What is a "Manifest?"
What is the format of a Manifest?
How can I make a "Manifest" for my fastq.gz files for use when importing using a texteditor?

Mehrbod_Estaki · May 22, 2018, 5:42pm

HI @mshelomi,

The manifest file is just a simple csv file with 3 specific columns in it and is used to import already demultiplexed files. Have you had a chance going over the manifest import tutorial yet? I think it covers all your questions pretty well.

mshelomi · May 23, 2018, 4:31am

Thanks, but the link did not help.

The error I am getting is that my file is not a "FastqManifestFormat"

The link you sent, Importing data — QIIME 2 2018.4.0 documentation, lists only four possible formats:
SingleEndFastqManifestPhred33
SingleEndFastqManifestPhred64
PairedEndFastqManifestPhred33
PairedEndFastqManifestPhred64

My csv is in the format you described, and attached. MANIFEST.csv (19.8 KB)

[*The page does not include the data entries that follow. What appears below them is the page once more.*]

| Formula | Symmetry | Case | Method | Remark | Result |
|---|---|---|---|---|---|
| orthorhombic HZnF₄ | Cmc2₁ | nitrogen on the hydrogen site (N_H), at the defect's most favorable μ limit | ML-r2SCAN with HSE06 band edges | further charges may be stable | E_form (EF at midgap) 2.3 eV |
| In3Fe4Cu3Hg2Se2S2 | Cmc21 | Cu and Hg on each other's sites, charge: 0 | ML-r2SCAN | - | formation energy of a close antisite pair 0.4 eV |
| non-crystalline Ge₁₀Si₁₅As₃₃Se₄₂ | - | - | ML-r2SCAN+D3 | a learned potential made the glass | E_form -0.1 eV atom⁻¹ |
| non-crystalline Si₀.₅₄Ca₀.₄₆O₀.₆₆₁N₀.₅₈₆ | - | - | ML-r2SCAN+rVV10 | a learned potential made the glass | Young's modulus (Y) 109 GPa |
| film of CuAl (001) [C2/m] on MgGeP₂ (110) [I-42d] | - | - | ML-r2SCAN+rVV10 with HSE06 band edges | this method failed a lab check | n-type SBH 0.9 eV |
| BaZrO₃/PbSnO₃ heterojunction grown on BaTi₀.₂₅Ge₀.₇₅O₃(001) | - | - | an ML model of a dielectric-dependent hybrid+SOC | this method failed a lab check | CBO (PbSnO₃ relative to BaZrO₃) -1.2 eV |
| MgGa2TiO6 | P-3m1 | - | ML-r2SCAN | - | predicted Eg 2.6 eV |
| monoclinic Ti₅Ag₂O₁₁ | P2₁/m | (100) surface plane | ML-r2SCAN+U | - | ionisation energy 6.1 eV |
| tetragonal WCuBa₂O₆ | P-4m2 | - | ML-HSE06 | - | predicted Eg 3.4 eV |
| triclinic CoZn₂V₂Ca₄O₁₂ | P1 | - | ML-r2SCAN+U, with HSE06's ε∞ | - | ε(0) 24 |
| tetragonal CuKTe₂ | P4/nmm | - | ML-HSE06 | - | predicted Eg 0.0 eV |
| monoclinic V₁₆Mg₉O₂₅ | C2/m | - | ML-r2SCAN+U | - | G-modulus 116 GPa |
| trigonal Y₄Sr₃S₈ | P-31m | - | ML-r2SCAN | - | bulk modulus B0 66 GPa |
| Ca12AlInNi16Sn2 | I4/mmm | - | ML-r2SCAN | - | predicted Eg 0.0 eV |
| Ru (0001)–single-layer PtS₂ interface | - | - | ML-r2SCAN+rVV10 | - | unrelaxed separation energy per unit area 2.0 J/m^2 |
| Fm-3m Cu(110) on P41212 TeO2(100) | - | - | ML-r2SCAN+rVV10 with HSE06 band edges | this method failed a lab check | n-type SBH 1.6 eV |
| hexagonal Nb | P6₃/mmc | isolated La solute atom | ML-r2SCAN | - | heat of solution with respect to the pure elemental solute 2.0 eV |
| triclinic GaAg₉S₆ | P1 | - | ML-HSE06 with spin-orbit coupling where it matters, averaged at 300 K, over all directions | - | ⟨mh*⟩ (HSE06) 1.3 mₑ |
| Cr2InPb | P63/mmc | (10-10) surface | ML-RPBE | - | Ead of O using RPBE -0.6 eV |
| GaN channel with an amorphous Ba₀.₉Hf₀.₁O₀.₆₇P₀.₂₉ dielectric | - | - | ML-r2SCAN with hybrid band edges | a learned potential made the glass; this method failed a lab check | conduction band offset (CBO, Ba₀.₉Hf₀.₁O₀.₆₇P₀.₂₉ relative to GaN) 0.5 eV |
| NaSbO₃/KₓAg₁₋ₓTaO₃ (x = 0.5) heterojunction grown on BaTiO₃(001) | - | - | an ML model of a dielectric-dependent hybrid+SOC | this method failed a lab check | CBO (K₀.₅Ag₀.₅TaO₃ relative to NaSbO₃) 1.4 eV |
| orthorhombic SrY₄NiAsRh₂ | C222 | (510) surface plane | ML-RPBE | - | Ead of H using RPBE -0.7 eV |
| monoclinic Cs₂V₂SiW₂O₁₄ | P2₁ | - | ML-r2SCAN+U | - | electronic part of the relative permittivity (εel) 3.5 |
| non-crystalline Al₀.₅₄Zr₀.₄₆O₀.₆₉₂N₀.₆₉₂ | - | - | ML-r2SCAN+rVV10 | a learned potential made the glass | E_form -2.4 eV atom⁻¹ |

The import page also makes no mention of metadata requirements or the fact that it must be in yaml format… sometimes. There is no mention of the format the filename must take, or the sample-name.

Mehrbod_Estaki · May 23, 2018, 5:05am

Hi @mshelomi,

Sorry you're still stuck on this and thanks for providing the manifest file!

There are 2 things I can see that would get in the way of a successful import at the moment.

If this is correct, then your files are not gzipped, however the file-paths you provided in your manifest are looking for gzipped format files. For this you need to either gzip your individual files first, or correct the manifest file by removing the .gz extensions. The manifest type import will then automatically gzip the files itself.

The second thing I noticed was that in your manifest file your sample-ids are all unique instead of being paired. For example

A02T0-1 <- forward reads
A02T0-2 <-reverse reads

need to have an identical sample-id (ex. A02TO) so the script knows they belong to the same sample.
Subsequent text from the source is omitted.